*Task brief*
According to the post about Google+, which service does the writer use for networking?

Thoughts on Google+

It’s been a couple of weeks now since Google+ burst onto the social networking scene with a mighty roar. Overall, I’m very impressed. There are a few wrinkles that need ironing, but for the most part, this seems to be a solid effort by the good folks at Google.

The Good

I think the biggest thing that Google+ has going for it right now is the concept of “circles”. In my social media landscape, I make an effort to keep a certain amount of segregation between services. Twitter is mainly used to stay in the loop in the programming world. LinkedIn is for networking, and Facebook is for friends, family, and posting items of a personal nature. I don’t like to cross the streams, but this leaves me having to maintain 3 separate accounts.

With Google+, I can create circles to represent each of these 3 groups. Obviously, it can get even more granular than that, but from a 30,000 foot perspective, I can create circles for “Friends and Family”, one for “Networking”, and one for “Programming”. When I want to post something of a personal nature, I have the choice of sharing it only with people in my “Friends and Family” circle. If I’m sharing something geeky, I can post it to just the “Programming” circle. It should also come as no surprise that, coming from the company that gave us the concept of “labels” for email, people can be placed into more than one circle.

*Data*
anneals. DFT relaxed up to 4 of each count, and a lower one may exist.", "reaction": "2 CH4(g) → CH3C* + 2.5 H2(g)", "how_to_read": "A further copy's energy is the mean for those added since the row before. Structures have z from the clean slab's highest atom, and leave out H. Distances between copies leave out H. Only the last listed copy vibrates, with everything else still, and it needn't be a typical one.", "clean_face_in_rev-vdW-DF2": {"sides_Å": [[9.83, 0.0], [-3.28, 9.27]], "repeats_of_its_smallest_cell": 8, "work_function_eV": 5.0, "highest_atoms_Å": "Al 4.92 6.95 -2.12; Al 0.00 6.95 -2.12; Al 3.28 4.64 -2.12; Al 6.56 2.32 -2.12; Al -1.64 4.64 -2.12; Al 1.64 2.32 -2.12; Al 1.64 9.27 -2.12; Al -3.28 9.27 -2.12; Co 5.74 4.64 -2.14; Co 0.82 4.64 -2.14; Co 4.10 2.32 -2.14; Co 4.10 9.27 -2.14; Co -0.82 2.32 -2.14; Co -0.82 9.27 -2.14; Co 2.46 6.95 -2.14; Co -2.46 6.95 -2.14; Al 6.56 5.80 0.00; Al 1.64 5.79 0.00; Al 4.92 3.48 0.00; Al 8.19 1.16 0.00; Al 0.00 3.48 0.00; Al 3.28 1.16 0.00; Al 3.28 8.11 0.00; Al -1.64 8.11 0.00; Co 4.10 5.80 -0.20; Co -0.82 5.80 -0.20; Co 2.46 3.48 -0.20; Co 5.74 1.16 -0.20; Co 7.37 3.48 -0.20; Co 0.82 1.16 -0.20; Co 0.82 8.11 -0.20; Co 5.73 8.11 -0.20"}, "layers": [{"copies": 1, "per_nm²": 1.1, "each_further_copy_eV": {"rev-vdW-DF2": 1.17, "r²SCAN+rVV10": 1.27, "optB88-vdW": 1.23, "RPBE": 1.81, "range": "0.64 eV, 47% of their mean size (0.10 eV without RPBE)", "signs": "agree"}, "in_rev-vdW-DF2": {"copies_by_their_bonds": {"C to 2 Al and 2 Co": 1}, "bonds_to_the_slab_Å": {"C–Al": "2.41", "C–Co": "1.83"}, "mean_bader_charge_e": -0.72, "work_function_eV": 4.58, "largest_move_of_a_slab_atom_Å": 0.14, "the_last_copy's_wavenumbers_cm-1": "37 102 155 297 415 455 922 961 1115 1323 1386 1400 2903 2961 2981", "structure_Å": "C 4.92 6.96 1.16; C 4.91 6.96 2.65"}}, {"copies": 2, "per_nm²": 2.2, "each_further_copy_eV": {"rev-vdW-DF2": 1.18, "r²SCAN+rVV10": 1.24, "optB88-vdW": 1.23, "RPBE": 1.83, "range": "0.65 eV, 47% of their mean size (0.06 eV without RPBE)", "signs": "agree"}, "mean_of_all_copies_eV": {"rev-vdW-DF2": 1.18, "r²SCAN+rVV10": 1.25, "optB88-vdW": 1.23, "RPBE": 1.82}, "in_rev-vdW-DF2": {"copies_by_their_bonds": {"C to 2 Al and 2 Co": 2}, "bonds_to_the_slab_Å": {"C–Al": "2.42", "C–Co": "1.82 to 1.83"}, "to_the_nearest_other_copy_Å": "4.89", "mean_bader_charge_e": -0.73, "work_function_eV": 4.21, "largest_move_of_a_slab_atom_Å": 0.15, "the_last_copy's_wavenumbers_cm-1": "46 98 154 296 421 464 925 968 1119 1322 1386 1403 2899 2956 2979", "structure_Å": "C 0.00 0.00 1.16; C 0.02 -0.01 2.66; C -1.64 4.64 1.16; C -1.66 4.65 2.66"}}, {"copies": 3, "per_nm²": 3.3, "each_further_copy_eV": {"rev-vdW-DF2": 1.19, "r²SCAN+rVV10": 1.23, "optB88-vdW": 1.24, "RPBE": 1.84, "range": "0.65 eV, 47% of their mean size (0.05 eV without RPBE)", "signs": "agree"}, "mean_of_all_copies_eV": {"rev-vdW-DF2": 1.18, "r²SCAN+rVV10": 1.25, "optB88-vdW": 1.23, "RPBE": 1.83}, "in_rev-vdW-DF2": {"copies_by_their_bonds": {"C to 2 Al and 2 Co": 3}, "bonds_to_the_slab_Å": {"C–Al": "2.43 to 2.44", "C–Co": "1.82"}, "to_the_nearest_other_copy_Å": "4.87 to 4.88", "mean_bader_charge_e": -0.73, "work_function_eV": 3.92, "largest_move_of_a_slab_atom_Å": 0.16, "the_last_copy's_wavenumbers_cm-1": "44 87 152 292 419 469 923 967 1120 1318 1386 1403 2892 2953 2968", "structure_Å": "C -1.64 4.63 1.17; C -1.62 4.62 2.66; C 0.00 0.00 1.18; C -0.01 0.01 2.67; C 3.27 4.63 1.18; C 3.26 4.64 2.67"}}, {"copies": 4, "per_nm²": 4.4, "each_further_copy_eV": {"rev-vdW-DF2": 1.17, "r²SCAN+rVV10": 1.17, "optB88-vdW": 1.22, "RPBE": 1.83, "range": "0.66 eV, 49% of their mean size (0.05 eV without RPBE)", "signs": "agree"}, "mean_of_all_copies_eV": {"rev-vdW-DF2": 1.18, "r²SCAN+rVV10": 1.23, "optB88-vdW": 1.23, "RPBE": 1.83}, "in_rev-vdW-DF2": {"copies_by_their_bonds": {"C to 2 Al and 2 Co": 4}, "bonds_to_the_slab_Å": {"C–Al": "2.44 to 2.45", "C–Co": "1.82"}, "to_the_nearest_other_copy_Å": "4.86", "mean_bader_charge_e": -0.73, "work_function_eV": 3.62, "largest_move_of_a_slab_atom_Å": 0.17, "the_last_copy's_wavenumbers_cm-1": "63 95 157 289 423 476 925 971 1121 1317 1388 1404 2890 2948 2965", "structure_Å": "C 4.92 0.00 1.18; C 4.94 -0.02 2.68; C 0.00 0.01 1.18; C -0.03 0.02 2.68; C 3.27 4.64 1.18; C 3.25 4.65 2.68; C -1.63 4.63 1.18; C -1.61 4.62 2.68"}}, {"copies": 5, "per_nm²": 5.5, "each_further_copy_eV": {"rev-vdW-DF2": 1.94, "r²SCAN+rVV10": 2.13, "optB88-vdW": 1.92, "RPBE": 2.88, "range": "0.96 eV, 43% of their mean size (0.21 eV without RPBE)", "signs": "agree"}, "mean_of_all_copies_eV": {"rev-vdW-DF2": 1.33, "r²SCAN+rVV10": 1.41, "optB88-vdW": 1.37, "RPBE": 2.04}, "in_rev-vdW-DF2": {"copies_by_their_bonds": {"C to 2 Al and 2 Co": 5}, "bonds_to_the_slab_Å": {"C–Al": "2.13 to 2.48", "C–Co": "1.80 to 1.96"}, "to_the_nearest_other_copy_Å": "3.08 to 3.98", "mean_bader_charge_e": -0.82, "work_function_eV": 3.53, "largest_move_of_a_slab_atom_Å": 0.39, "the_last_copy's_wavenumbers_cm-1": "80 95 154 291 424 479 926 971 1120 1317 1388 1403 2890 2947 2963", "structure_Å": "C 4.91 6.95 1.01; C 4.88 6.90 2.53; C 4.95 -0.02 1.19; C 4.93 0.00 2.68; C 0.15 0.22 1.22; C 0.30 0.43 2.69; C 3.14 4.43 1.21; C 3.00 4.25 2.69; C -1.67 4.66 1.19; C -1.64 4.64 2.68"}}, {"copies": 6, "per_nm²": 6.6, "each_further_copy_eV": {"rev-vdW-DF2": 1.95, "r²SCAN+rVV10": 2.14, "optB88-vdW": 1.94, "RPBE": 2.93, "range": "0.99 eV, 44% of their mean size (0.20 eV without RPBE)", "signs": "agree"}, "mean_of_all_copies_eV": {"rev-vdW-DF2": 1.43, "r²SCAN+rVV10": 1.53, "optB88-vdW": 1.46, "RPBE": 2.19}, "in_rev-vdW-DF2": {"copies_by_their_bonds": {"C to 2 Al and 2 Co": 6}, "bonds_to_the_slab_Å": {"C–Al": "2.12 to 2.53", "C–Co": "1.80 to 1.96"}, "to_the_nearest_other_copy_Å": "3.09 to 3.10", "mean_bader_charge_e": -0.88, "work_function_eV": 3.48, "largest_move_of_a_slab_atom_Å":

* * *

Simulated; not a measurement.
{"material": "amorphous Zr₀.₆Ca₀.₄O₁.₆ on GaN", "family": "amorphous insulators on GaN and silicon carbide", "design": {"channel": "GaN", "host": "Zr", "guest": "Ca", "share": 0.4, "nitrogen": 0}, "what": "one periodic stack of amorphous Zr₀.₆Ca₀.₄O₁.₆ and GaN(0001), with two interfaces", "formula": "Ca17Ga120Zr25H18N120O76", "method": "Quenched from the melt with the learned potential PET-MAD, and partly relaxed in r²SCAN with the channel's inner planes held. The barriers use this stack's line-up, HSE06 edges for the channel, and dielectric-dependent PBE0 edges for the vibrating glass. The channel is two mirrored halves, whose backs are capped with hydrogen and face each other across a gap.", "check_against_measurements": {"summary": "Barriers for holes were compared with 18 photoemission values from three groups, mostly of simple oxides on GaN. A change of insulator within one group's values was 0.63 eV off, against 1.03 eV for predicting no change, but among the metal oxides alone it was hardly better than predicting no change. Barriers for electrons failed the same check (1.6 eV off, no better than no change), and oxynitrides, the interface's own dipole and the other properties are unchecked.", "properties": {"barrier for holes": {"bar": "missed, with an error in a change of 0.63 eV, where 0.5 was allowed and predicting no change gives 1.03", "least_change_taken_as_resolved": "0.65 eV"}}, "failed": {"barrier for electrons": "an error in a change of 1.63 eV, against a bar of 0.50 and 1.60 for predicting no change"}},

*Reply*
LinkedIn